- **Extract**
- Opening Delimiter -

Have a look at the Oracle/Sun docs about generics.
Cheers.
In my own simple terms:
List
Would declare an ordinary collection, can hold any type, and will always return Object.
List<Object>
Will create a list that can hold any type of object, but can only get assigned a another List<Object>
For instance this doesn't work;
List<Object> l = new ArrayList<String>();
Of course you can add anything but only can pull Object.
List<Object> l = new ArrayList<Object>();
l.add( new Employee() );
l.add( new String() );
Object o = l.get( 0 );
Object o2 = l.get( 1 );
Finally
List<?>
Will let you assign any type, including
List <?> l = new ArrayList();
List <?> l2 = new ArrayList<String>();
This would be called collection of unknown and since the common denominator of unknown is Object you will be able to fetch Objects ( a coincidence )
The importance of unknown comes when its used with subclassing:
List<? extends Collection> l = new ArrayList<TreeSet>(); // compiles
List<? extends Collection> l = new ArrayList<String>(); // doesn't,
// because String is not part of *Collection* inheritance tree.
I hope using Collection as the type doesn't create confusion, that was the only tree that came to my mind.
The difference here, is that l is a collection of unknow that belongs to the Collection hierarchy.
To add to the already good answers here:
Method arguments:
List<? extends Foo>
good choice if you don't intend to alter the list, and only care that everything in the list is assignable to type 'Foo'. This way, the caller can pass in a List<FooSubclass> and your method works. Usually the best choice.
List<Foo>
good choice if you intend to add Foo objects to the list in your method. The caller may not pass in a List<FooSubclass>, as you intend to add a Foo to the List.
List<? super Foo>
good choice if you intend to add Foo objects to the list, and it's not important what else is in the list (ie, you are ok getting a List<Object> that contains a 'Dog' that has nothing to do with Foo).
Method return values
just like method arguments, but with the benefits reversed.
List<? extends Foo>
Guarantees that everything in the returned List has type 'Foo'. It might be List<FooSubclass> though. Caller cannot add to the List. This is your go-to choice and the most common case by far.
List<Foo>
Just like List<? extends Foo> but also allows the caller to add to the List. Less common.
List<? super Foo>
allows the caller to add Foo objects to the List, but does not guarantee what will be returned from list.get(0)... it could be anything from Foo to Object. The only guarantee is that this won't be a list of 'Dog' or some other choice that would prevent list.add(foo) from being legal. Very rare use case.
I hope that helps. Good luck!
ps. To sum up... two questions...
do you need to add to the List? Do you care what is in the list?
yes yes - use List<Foo>.
yes no - use List<? super Foo>.
no yes - use <? extends Foo> --- most common.
no no - use <?>.
I refer you to the excellent Java Generics tutorial, and the "advanced" Generics tutorial, both available from Sun Microsystems. Another great resource is the Java Generics and Collections book.

- Closing Delimiter -

- **Instructions to follow**
According to the passage on Java generics, what reason does the code comment give for List<? extends Collection> l = new ArrayList<String>(); not compiling? Please answer in one sentence.

- **Given data**

- Opening Delimiter -

Computed values

Task: estimate the GFN1-xTB (tight binding) result for VSi$_5$C$_6$ in No. 115 ([001] axis strained uniaxially by +1.5%).
Answer: volume 11.3 Å³/atom

Task: estimate the SevenNet-l3i5 (machine-learned potential) result for AlBN$_2$ in No. 156 (-3.6% (0001) biaxial strain).
Answer: volume 7.9 Å³/atom

Task: estimate the DFT (PBEsol) result for AlB2-type ScB$_2$.
Answer: volume 9.9 Å³/atom
In the lab, it shows a volume of 10.08 Å³/atom (diffraction).

Task: estimate the DFT (PBEsol) result for NiAlLa$_2$O$_6$ in No. 123 (+1% (001) biaxial strain).
Answer: volume 11.0 Å³/atom

Task: estimate the r2SCAN meta-GGA result for Nb$_2$TaC$_3$ in No. 71 ([001] axis strained uniaxially by -1.5%).
Answer: volume 11.1 Å³/atom

Task: estimate the r2SCAN meta-GGA result for ScTe in No. 225.
Answer: volume 25.6 Å³/atom
In experiments on ScTe (P63/mmc), the volume is 24.71 Å³/atom (293 K, diffraction).

Task: estimate the r2SCAN meta-GGA result for scheelite-type TcKO$_4$ (at p = 9 GPa).
Answer: volume 13.8 Å³/atom
Experiment gives TcKO4 (I41/a) at ambient pressure a volume of 16.99 Å³/atom (diffraction).

Task: estimate the MACE-MPA-0 (machine-learned potential) result for Cu$_2$SrO$_2$ in No. 141 (-0.8% (001) biaxial strain).
Answer: volume 14.9 Å³/atom

Q: What does PET-OMat-S (machine-learned potential) give for CSi5N8 in I-4?
A: The volume is 9.1 Å³/atom.

Task: estimate the r2SCAN meta-GGA result for BaSrHfZrO6 in Pmmm (+0.5% uniaxial strain along [001]).
Answer: volume 14.5 Å³/atom

Task: estimate the DFT (PBEsol) result for ZnCdMg$_4$O$_6$ in No. 164.
Answer: volume 10.0 Å³/atom

Task: estimate the PET-MAD-S 1.6 (machine-learned potential) result for MoSiC2 in R3m.
Answer: volume 11.5 Å³/atom

Task: estimate the DFT (PBEsol) result for WMoC in I-4m2 (-1.6% uniaxial strain along [110]).
Answer: volume 12.1 Å³/atom

Q: What does PET-OMat-S+D3(BJ) (machine-learned potential) give for trigonal Te (at p = 4.5 GPa)?
A: The volume is 29.1 Å³/atom.
Measurements on Te (P3121) at ambient pressure find a volume of 34.00 Å³/atom (diffraction).

Q: What does DFT (PBEsol) give for ordered Cd$_{0.5}$Mg$_{0.5}$Se in No. 8?
A: The volume is 27.2 Å³/atom.

Task: estimate the DFT (PBE) result for PdCo$_3$SiGe in No. 6.
Answer: volume 12.2 Å³/atom

Task: estimate the DFT (PBEsol) result for NbLiO$_3$ in No. 12 ([010] axis strained uniaxially by -0.5%).
Answer: volume 11.9 Å³/atom
In experiments on unstrained NbLiO3 (R3c), the volume is 10.62 Å³/atom (293 K, diffraction).

Task: estimate the DFT (PBE) result for RhCoAl2 in P4/mmm.
Answer: volume 12.6 Å³/atom

Q: What does DFT-LDA give for ordered Sn$_{0.75}$Si$_{0.25}$ in No. 115?
A: The volume is 29.8 Å³/atom.

Task: estimate the r2SCAN meta-GGA result for InAl2Sb3 in I-4m2.
Answer: volume 31.3 Å³/atom

Q: What does PBEsol+D3(BJ) give for RbO4Cl in F-43m?
A: The volume is 17.1 Å³/atom.
Experimentally, it has a volume of 18.65 Å³/atom (diffraction).

Task: estimate the DFT-LDA result for NbRe3S4Se4 in Pm.
Answer: volume 18.5 Å³/atom

Q: What does SevenNet-l3i5+D3(BJ) (machine-learned potential) give for CsK3Cl4 in R-3m?
A: The volume is 33.3 Å³/atom.

Q: What does SevenNet-0 (machine-learned potential) give for ordered Zr$_{0.5}$Ti$_{0.5}$O$_2$ in No. 115 (at p = 8 GPa)?
A: The volume is 10.4 Å³/atom.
Cu2Ge (No. 62) | WC (remark: doubtful: it includes the strain energy of another functional's geometry) | total energy with respect to the Fm-3m structure -112.4 meV/atom
Fe3Zn (No. 139) | RPA@PBEsol (remark: doubtful: it includes the strain energy of another functional's geometry) | total energy with respect to the Fm-3m structure -1.23 meV/atom
MnCu2Ga (No. 123) | LDA+SOC (remark: not the ground state; doubtful: it includes the strain energy of another functional's geometry) | total energy with respect to the Fm-3m structure 2.59 meV/atom
potassium hexafluoroaluminate (No. 225), Immm starting geometry | DFT-LDA | total energy with respect to the Fm-3m structure 0.01 meV/atom
Ba2LuRuO6 (No. 225), initial space group P-1 | HSE12 (remark: not the ground state; doubtful: it includes the strain energy of another functional's geometry) | total energy with respect to the Fm-3m structure 0.01 meV/atom
RbNa2Bi (No. 63) | vdW-DF-cx (remark: doubtful: it includes the strain energy of another functional's geometry) | total energy with respect to the Fm-3m structure 43.12 meV/atom
Pb2SnTiO6 (No. 160) | DFT-LDA (remark: doubtful: it includes the strain energy of another functional's geometry) | total energy with respect to the Fm-3m structure -11.42 meV/atom
AuPF6 (F-43m) | DFT (r2SCAN) | total energy with respect to the Fm-3m structure -34.68 meV/atom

Task: estimate the PBEsol result for the point defect Sn_Ga in rhombohedral Sc2InGaO6 (space group R3, No. 146) (site fraction 1/4).
Answer: ΔE_sub 2.1 eV

Q: What does MACE-MPA-0 (machine-learned potential) give for the point defect Bi_Sn (site 2 of 2) in orthorhombic Sn3GeO8 (space group Immm, No. 71) (site fraction 1/6)?
A: The ΔE_sub is 2.6 eV.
First-principles data

Compound  Space group  Theory  Remark  Mixing enthalpy with respect to I-42m ZnY2GeN4 and I-42m ZnIn2GeN4 [meV/atom]
Zn2Y3InGe2N8  #5  HSE  doubtful: it includes the strain energy of another functional's geometry  -5.374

Simulation summary

Calculations on a (010)-oriented surface of ordered Ta$_{0.25}$Nb$_{0.75}$O$_2$ [Cmmm, #65] (3.5 Å film) with DFT (PBEsol) yield a density of states N(E) averaged over approximately E$_F$ ± 0.2 eV of 0.613 states/eV per atom.
Calculations on the (110) surface of CoPd [Pmmm] (6.4 Å film) with r2SCAN meta-GGA yield a density of states N(E) averaged over approximately E$_F$ ± 0.2 eV of 0.783 states/eV per atom, a spin polarisation near the Fermi level of -60.31 % and a maximum local spin moment of 2.156 μB.
Calculations on a (111)-oriented surface of Al$_2$Ru [Fm$\bar{3}$m, #225] (13.3 Å film) with DFT (PBE) yield a density of states N(E) averaged over approximately E$_F$ ± 0.2 eV of 0.393 states/eV per atom.
Calculations on Fe$_2$GaN [P2$_1$, #4] with DFT (PBE) yield a density of states N(E) averaged over approximately E$_F$ ± 0.2 eV of 0.571 states/eV per atom, a spin polarisation near the Fermi level of -58.26 % and a maximum local spin moment of 1.741 μB.
With PBE+D3(BJ), we obtain for Si2CGe [R3m] a density of states N(E) averaged over approximately E$_F$ ± 0.2 eV of 0.189 states/eV per atom.
With r2SCAN+rVV10, we obtain for a (100)-oriented surface of PdNiInSb [Pmn2$_1$, #31] (5.5 Å film) a density of states N(E) averaged over approximately E$_F$ ± 0.2 eV of 0.561 states/eV per atom.
With r2SCAN meta-GGA, we obtain for VCoB$_2$ [I$\bar{4}$m2, #119] a density of states N(E) averaged over approximately E$_F$ ± 0.2 eV of 0.433 states/eV per atom.
Calculations on the (100) surface of CuSe2 [Pnnm] (7.5 Å film) with DFT (PBEsol) yield a density of states N(E) averaged over approximately E$_F$ ± 0.2 eV of 0.595 states/eV per atom.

Simulation summary

Ta3WO6 (#146), vanadium on the tantalum site (site 3 of 3), substitution level 1/12 by r2SCAN (remark: doubtful: the cells may differ in a second way, such as a distortion that only some of them made, so their differences needn't come from the stated change) => density of states N(E) averaged over approximately EF ± 0.4 eV 0.254 states/eV per atom
famatinite Cu3SbS4 (#121), point defect Cd(Sb), substitution level 1/4 by MS1 => density of states N(E) averaged over approximately EF ± 0.4 eV 0.439 states/eV per atom
Mg6AuGa (I4/mmm), (100) surface, 9.8 Å film by r2SCAN => density of states N(E) averaged over approximately EF ± 0.2 eV 0.336 states/eV per atom
Au2AgZn (R-3m) by SevenNet-l3i5 (machine-learned potential) => compression modulus 117 GPa
In2CuMnS4 (#121), point defect Zn(In), substitution level 1/8 by r2SCAN (remark: doubtful: the cells may differ in a second way, such as a distortion that only some of them made, so their differences needn't come from the stated change) => density of states N(E) averaged over approximately EF ± 0.4 eV 0.209 states/eV per atom, spin polarisation of the electronic states near the Fermi level -28.24 %, net μ_spin per cell 19.3 μB
Y5Ge3 (#193) by LDA => density of states N(E) averaged over approximately EF ± 0.4 eV 0.674 states/eV per atom
NiAlNO (#129), (100) surface, 5.3 Å thin film by PBEsol => vacuum work function 4.27 eV
ordered Hf0.5Ti0.5N (#194), neutral point defect Hf(Ti), cell size N_atoms = 32 by MS-PBEl => density of states N(E) averaged over approximately EF ± 0.4 eV 0.128 states/eV per atom
Sc2Rh6B (Fm-3m), neutral B interstitial, 36-atom cell, from the pure elements by BLYP (remark: doubtful: it includes the strain energy of another functional's geometry) => defect formation enthalpy ΔHf 1.04 eV
Pd2Au2Bi, (100) film, about 14 Å thick (on the ordered crystal's own axes), with Ag for the outermost Au by PBEsol => vacuum work function 4.52 eV
NbRuNiAl (#119), neutral point defect Ru(Nb), cell size N_atoms = 32 by HSE06 => density of states N(E) averaged over approximately EF ± 0.4 eV 0.296 states/eV per atom
GeSi5 (#146), neutral point defect Si(Ge) (site 1 of 2), 48-atom supercell, Si-rich conditions by HSE06 (remark: doubtful: it includes the strain energy of another functional's geometry) => defect formation enthalpy ΔHf 0.08 eV
dicobalt boride (#140), (100) surface, 4.9 Å thin film by r2SCAN => density of states N(E) averaged over approximately EF ± 0.2 eV 0.912 states/eV per atom, spin polarisation of the electronic states near the Fermi level -74.11 %, max. atomic spin moment ms 1.713 μB
Mg3Ru2Ga3 (#189), point defect Co(Ru), substitution level 1/6 by r2SCAN+rVV10 => substitution energy E_sub 0.72 eV
ordered Mg1.5Cd0.5SnO3 (#6), point defect Cu(Sn) (4-fold site), substitution level 1/4 by r2SCAN => unit-cell parameter a 6.642 Å, lattice parameter b 4.153 Å, length of lattice vector c 6.680 Å, average distance from the impurity site to the 4 nearest atoms 1.995 Å, per-atom volume change ΔV/V0 -1.207 %
BaScAuSe3 (P21/m) by r2SCAN => mean atomic volume 25.9 Å^3/atom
Computed values

LaZrRh [P4/nmm], element: Zr
functional: r²SCAN
average screening-induced shift of the zirconium 3d5/2 level: 0.09 eV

Calculated properties

## α-cristobalite SiO<sub>2</sub>(101) surface with a single-silanol density of 4.9 nm⁻², reaction O-H* + MoOCl4 → O-MoCl4(OH)*, cell footprint 1.63 nm²
ωB97M-V//r²SCAN+rVV10 results
remark: r2SCAN+rVV10 missed its lab check on barriers; a higher saddle may lie on the way
energy barrier with respect to the adsorbed state: 1.02 eV
ΔE‡ relative to the separated reactants: 0.05 eV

DFT results

DFT-PBEsol run on beta-Ge3N4 (P63/m), Se substituting for N (site 1 of 2), 1 in 16 finished: length of lattice vector a = 8.280 Å, lattice parameter c = 3.146 Å, average nearest-neighbor distance at the 3-coordinate dopant site = 2.354 Å, per-atom volume change ΔV/V0 = 6.280 %
DFT-PBE run on Bi3SbTe6, point defect Mn_Bi (site 1 of 3) in a sheet, 1 in every 6 substituted finished: length of lattice vector a = 4.348 Å, b = 7.527 Å, thickness between the outermost atoms = 7.578 Å, average nearest-neighbor distance at the 6-coordinate dopant site = 2.855 Å, relative variation of the area per atom = -2.351 %
PBE+D3(BJ) run on SnSSe (Cm) finished: length of lattice vector a = 22.74 Å, b = 3.751 Å, lattice parameter c = 8.802 Å, density ρ = 5.295 g cm⁻³, average nearest-neighbor distance = 2.627 Å, conventional unit cell angle β = 106.3 degrees
DFT-r2SCAN run on Mg2Sn3O8 (P63mc), point defect Bi_Mg (4-fold site), 1 in every 4 substituted finished: length of lattice vector a = 6.427 Å, lattice parameter c = 9.345 Å, average nearest-neighbor distance at the 4-coordinate dopant site = 2.261 Å, per-atom volume change ΔV/V0 = 6.051 %
DFT-PBE run on SiC (I-4m2), at a (001) biaxial strain of +0.5% finished: length of lattice vector a = 3.112 Å, lattice parameter c = 4.365 Å
PBE+D3(BJ) run on LaYGeI2 (R3m) finished: length of lattice vector a = 4.308 Å, lattice parameter c = 31.73 Å, density ρ = 5.413 g cm⁻³, average nearest-neighbor distance = 3.056 Å, average interlayer spacing = 10.58 Å
DFT-PBE run on Ba2TiRuO6 (P4/mmm), point defect Nb_Ti, 1 in every 4 substituted finished: length of lattice vector a = 4.030 Å, lattice parameter c = 8.092 Å, average nearest-neighbor distance at the 6-coordinate dopant site = 2.003 Å, per-atom volume change ΔV/V0 = 1.284 %
DFT-PBE run on NiPS (P213), Se substituting for S, 1 in 8 finished: length of lattice vector a = 5.575 Å, average nearest-neighbor distance at the 4-coordinate dopant site = 2.380 Å, per-atom volume change ΔV/V0 = 1.286 %
DFT-PBE run on InAlZnO4 (R3m) finished: length of lattice vector a = 3.294 Å, lattice parameter c = 25.96 Å
DFT-r2SCAN run on tetragonal LiInO2 finished: length of lattice vector a = 4.333 Å, lattice parameter c = 9.292 Å, density ρ = 5.854 g cm⁻³, average nearest-neighbor distance = 2.171 Å, min. internuclear distance = 2.171 Å [experiment: a = 4.316, c = 9.347 Å (tetragonal, α-LiFeO2 type, X-ray diffraction)]
PBE+D3(BJ) run on francisite (Cu3BiSe2O8Cl) finished: length of lattice vector a = 6.373 Å, b = 9.712 Å, lattice parameter c = 7.214 Å [experiment: a = 6.354, b = 9.63, c = 7.22 Å (diffraction, on the paper's own axes)]
DFT-PBEsol run on SnSi2Ge3 (I-4m2), point defect C_Ge (next to 4 Si), with 16.7% carbon finished: length of lattice vector a = 3.902 Å, lattice parameter c = 16.57 Å, average nearest-neighbor distance at the 4-coordinate dopant site = 1.997 Å, per-atom volume change ΔV/V0 = -10.82 %
DFT-PBEsol run on NbSi2C3 (I-4m2) finished: length of lattice vector a = 3.160 Å, lattice parameter c = 13.92 Å
DFT-r2SCAN run on Li2CuMoWO8 (P1) finished: length of lattice vector a = 4.989 Å, b = 5.466 Å, lattice parameter c = 5.878 Å
DFT-r2SCAN run on BaPtSb (P-6m2), point defect Ga_Sb, 1 in every 8 substituted finished: length of lattice vector a = 4.547 Å, lattice parameter c = 4.938 Å, average nearest-neighbor distance at the 3-coordinate dopant site = 2.468 Å, per-atom volume change ΔV/V0 = -1.216 %
DFT-PBEsol run on ScAu2 (I4/mmm), point defect Mg_Sc, 1 in every 9 substituted finished: length of lattice vector a = 3.499 Å, lattice parameter c = 8.691 Å, average nearest-neighbor distance at the 10-coordinate dopant site = 2.870 Å, per-atom volume change ΔV/V0 = -0.251 %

- tetragonal AlPd12Mg3 (space group P4/mmm, tetragonal): DFT-r2SCAN mean Bader effective charge QB of Mg 1.62 e, mean Bader effective charge QB of Pd -0.55 e, mean Bader effective charge QB of Al 1.78 e
- NbPt6Cu (space group P4/mmm): DFT-r2SCAN mean Bader effective charge QB of Nb 1.76 e, mean Bader effective charge QB of Pt -0.37 e, mean Bader effective charge QB of Cu 0.44 e
- monoclinic Pd2La5Ge5 (space group C2/m, monoclinic): DFT-r2SCAN mean Bader effective charge QB of La 1.49 e, mean Bader effective charge QB of Pd -0.92 e, mean Bader effective charge QB of Ge -1.12 e
- C14H11Cl2N (space group P21): r2SCAN+rVV10 mean Bader effective charge QB of C 0.08 e, mean Bader effective charge QB of H 0.06 e, mean Bader effective charge QB of N -1.28 e, mean Bader effective charge QB of Cl -0.24 e
- monoclinic FeMnLaCaO6 (space group Pc, monoclinic): r2SCAN+U mean Bader effective charge QB of Ca 1.61 e, mean Bader effective charge QB of La 2.16 e, mean Bader effective charge QB of Mn 1.99 e, mean Bader effective charge QB of Fe 1.93 e, mean Bader effective charge QB of O -1.28 e
- Ti6RhAs2 (space group P-62m): DFT-r2SCAN mean Bader effective charge QB of Ti 1.06 e, mean Bader effective charge QB of Rh -2.52 e, mean Bader effective charge QB of As -1.92 e
- rhombohedral AlZn2Pd4Y (space group R-3m, rhombohedral): DFT-r2SCAN mean Bader effective charge QB of Y 1.75 e, mean Bader effective charge QB of Pd -1.03 e, mean Bader effective charge QB of Zn 0.26 e, mean Bader effective charge QB of Al 1.84 e
- orthorhombic Hg2Cs3Br7 (space group Cmmm, orthorhombic): r2SCAN+rVV10 mean Bader effective charge QB of Cs 0.86 e, mean Bader effective charge QB of Hg 0.75 e, mean Bader effective charge QB of Br -0.58 e
- AgZn8Ga2 (space group C2/m): DFT-r2SCAN mean Bader effective charge QB of Ag -0.43 e, mean Bader effective charge QB of Zn 0.10 e, mean Bader effective charge QB of Ga -0.19 e
- monoclinic Pd3SbP (space group P2_1/c, monoclinic): DFT-r2SCAN mean Bader effective charge QB of Pd -0.13 e, mean Bader effective charge QB of Sb 0.41 e, mean Bader effective charge QB of P -0.02 e
- orthorhombic PuNiKS3 (space group Cmcm, orthorhombic): DFT-r2SCAN mean Bader effective charge QB of K 0.84 e, mean Bader effective charge QB of Ni 0.53 e, mean Bader effective charge QB of Pu 1.85 e, mean Bader effective charge QB of S -1.07 e
- monoclinic ZrThF8 (space group P2_1/c, monoclinic): DFT-r2SCAN mean Bader effective charge QB of Th 3.12 e, mean Bader effective charge QB of Zr 2.92 e, mean Bader effective charge QB of F -0.75 e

Compound; Symmetry; Functional; V/N [Å³ per atom]; lab value
Tl2GaCl9; C2221; r²SCAN; 32; -
CuTi35N36; P4/mmm; r²SCAN; 9; -
BaCaSi4O10; P4/ncc; r²SCAN; 15; -
MoCr2C2; Pnma; r²SCAN; 10; -
ThCoGe; P63/mmc; r²SCAN; 20; -
CdAs2O6; P321; r2SCAN+rVV10; 10; CdAs2O6 (P-31m): volume = 10.91 Å³/atom (293 K, diffraction)
Si2P3H; Cc; r²SCAN; 18; -
Ba4WO7; C2/c; HSE; 17; -
BaGeN2; Cmce; GGA-PBEsol; 16; -
CdZn2MnN16H32Cl8; P2/m; r2SCAN+rVV10; 10; -
Li2Mg8InGaO12; C2/m; r2SCAN+rVV10; 9; -
Ca4Y7Bi4NbS8; P3m1; r²SCAN; 25; -
Sc3InO6; Ia-3; HSE; 12; -
La7O8Te2; I4/mmm; r2SCAN+D4; 23; -
Zr3Tl2N2; R-3m; r²SCAN; 17; -
FeSi6P4; P1; r²SCAN; 17; -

- Closing Delimiter -

- **Output below**
String is not part of the Collection inheritance tree.